TASKS TO PERFORM:
1) List the labels of all the figures described in the excerpt on capacitor mesh circuits, in the order in which they appear.
2) Answer these questions from the excerpt on capacitor mesh circuits.
(a) Which figure illustrates a sample and hold procedure?
(b) What is used to designate like parts in the accompanying drawings?
(c) By what may the same or equivalent functions and sequences be accomplished?

EXTRACT PROVIDED:

-*-*-

FIG. 3B illustrates another example embodiment of a capacitor mesh circuit;

FIG. 4 illustrates effect of two four-bit weight values adding to a row instance of a capacitor mesh circuit according to an example embodiment;

FIG. 5 illustrates an example embodiment of a sample and hold circuit;

FIG. 6 illustrates an example embodiment of a sample and hold procedure;

FIG. 7 illustrates a compute-in-memory, CIM, device according to an example embodiment;

FIG. 8 illustrates a compute-in-memory, CIM, device according to an example embodiment;

FIG. 9 illustrates an example embodiment of a method; and

FIG. 10 illustrates another example embodiment of a method.

Like reference numerals are used to designate like parts in the accompanying drawings.

DETAILED DESCRIPTION

Reference will now be made in detail to example embodiments, examples of which are illustrated in the accompanying drawings. The detailed description provided below in connection with the appended drawings is intended as a description of the present examples and is not intended to represent the only forms in which the present disclosure may be constructed or utilized. The description sets forth the functions of the example and the sequence of steps for constructing and operating the example. However, the same or equivalent functions and sequences may be accomplished by different example embodiments.

-*-*-

DATASET CONTENT:
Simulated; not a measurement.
{"formula": "YAlF6", "space_group": "Fm-3m", "property": "Bader charges", "method": {"name": "r²SCAN, with Bader's analysis of the density", "program": "our DFT code", "known_error": "In our tests on over 100 crystals, our DFT code's and VASP's mean charges of an element differed by 0.01 e in the median, and by about 0.3 e at most, in perchlorates, where our DFT code's match a calculation with all the electrons."}, "notes": ["A Bader charge is not an oxidation state: in a salt it's usually smaller, and in an alloy it also counts how the atoms share the space.", "Our own script averages the atoms' charges, and gives any maximum of the density on a bond between two like atoms of a non-metal or metalloid to those atoms.", "The remaining notes are on the crystal's structure and ground state.", "The gap of a halide in r²SCAN is typically 25 to 35% too narrow, by our tests."], "values": {"mean_charges_e": {"Y": 2.45, "Al": 2.65, "F": -0.85}, "mean_basin_volumes_Å3": {"Y": 12.5, "Al": 3.0, "F": 16.3}}, "structure": {"cell": {"a": 7.949}, "sites": [["Y", "4a", 0, 0, 0], ["Al", "4b", 0.5, 0.5, 0.5], ["F", "24e", 0.273, 0, 0]], "relaxed_in": "r²SCAN", "starting_structure": "a calculated one from the Alexandria database"}, "ground_state": {"method": "r²SCAN", "program": "our DFT code", "energy_above_hull_meV_per_atom": 43, "magnetic_order": "none"}, "notes_on_the_results": {"notes": ["The basins leave out 10% of the cell, where the density is under 0.001 electrons per bohr³."]}, "run_times": {"this_property": ["Our DFT code, r²SCAN single point with Bader charges (8 atoms, 7×7×7 k-mesh): 6 s on 4 vCPUs (AMD EPYC)."]}}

-*-*-

ANSWERS BY ITEM NUMBER:
1)
FIG. 3B
FIG. 4
FIG. 5
FIG. 6
FIG. 7
FIG. 8
FIG. 9
FIG. 10

2)
(a) FIG. 6
(b) Like reference numerals
(c) Different example embodiments